§ **Task details**: Return the lines below in which the string "along" occurs.

§ **Data extract**:
:::

DFT results

formula & space group & case & functional & remark & result & experiment \\
\hline
hexagonal Zr₂Al₃C₄ & P6₃/mmc, no. 194 & - & r²SCAN & - & D_calc 4.792 g/cc; mean distance to the closest neighbouring atom 2.109 Å; lattice constant a 3.349 Å; c-axis length 22.23 Å; average Zr-site bond length (6 nearest neighbors) 2.408 Å & Zr2Al3C4 (P63/mmc): a = 3.34 Å (film, in-plane X-ray diffraction); Zr2Al3C4 (P63mc): density 4.73 g/cm³ (ceramic) \\
cubic Cs₂MoHgF₆ & Fm3̄m, no. 225 & - & PBE & - & magnetic moment per atom 0.20 μB/atom & - \\
Al2NP & R3m & +0.5% uniaxial strain along [11-20] & PBE+D3 & - & strain-induced change in total energy 0.147 meV/atom; longitudinal stress in uniaxial tension (+) or compression (−) 0.704 GPa & - \\
orthorhombic Ba₂SrZr₃O₉ & Cmmm, no. 65 & - & PBEsol & doubtful & direction-averaged hole mass m_h (harmonic mean) 1.191 m_e & - \\
MoSi & P213 & - & PET-MAD-S 1.6 (machine-learned potential) & - & atomic volume 14.2 A^3/atom & - \\
Fe6Co & C2/m & - & PBE & - & DOS spin polarization near E_F 22.55 %; largest single-site spin moment (m_max) 2.474 μ_B & - \\
MoVTe₄ & - & freestanding sheet & LDA & doubtful & D(E) averaged from about 0.2 eV below to about 0.2 eV above E_F 0.741 states/eV per atom & - \\
cubic CdF₂ & - & -4.5% axial strain along [110] at fixed cross-section & PBEsol & - & calculated bandgap energy 3.03 eV & unstrained CdF2 (Fm-3m): band gap 8.0 eV (approximate) \\
trigonal MgHgZn₂S₄ & P3m1, no. 156 & -2.4% (0001) biaxial strain & PBE & - & strain-induced change in total energy 9.209 meV/atom; average in-plane normal stress (+ tensile, − compressive) -2.699 GPa & - \\
rhombohedral CuCoSeTe & R3m, no. 160 & - & PET-OMat-S (machine-learned potential) & - & shear modulus (VRH average) 20.14 GPa; Hill Young's modulus E_H 55.92 GPa; elastic stiffness constant C11 121.3 GPa; elastic stiffness constant C12 65.73 GPa; elastic stiffness constant C13 70.68 GPa; elastic stiffness constant C33 97.30 GPa & - \\
Ge2Si3 & Imm2 & +0.5% uniaxial strain along [001] & Tersoff (force field) & - & atomic volume 21.1 A^3/atom & - \\
L12 Ni₃Ge & - & under 6 GPa pressure & PET-OMAD-S (machine-learned potential) & - & lowest optical-branch frequency at the BZ center (negative for an imaginary mode) 182.6 cm⁻¹ & - \\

:::

§ **Result for this exercise**:
Al2NP & R3m & +0.5% uniaxial strain along [11-20] & PBE+D3 & - & strain-induced change in total energy 0.147 meV/atom; longitudinal stress in uniaxial tension (+) or compression (−) 0.704 GPa & - \\
cubic CdF₂ & - & -4.5% axial strain along [110] at fixed cross-section & PBEsol & - & calculated bandgap energy 3.03 eV & unstrained CdF2 (Fm-3m): band gap 8.0 eV (approximate) \\
Ge2Si3 & Imm2 & +0.5% uniaxial strain along [001] & Tersoff (force field) & - & atomic volume 21.1 A^3/atom & - \\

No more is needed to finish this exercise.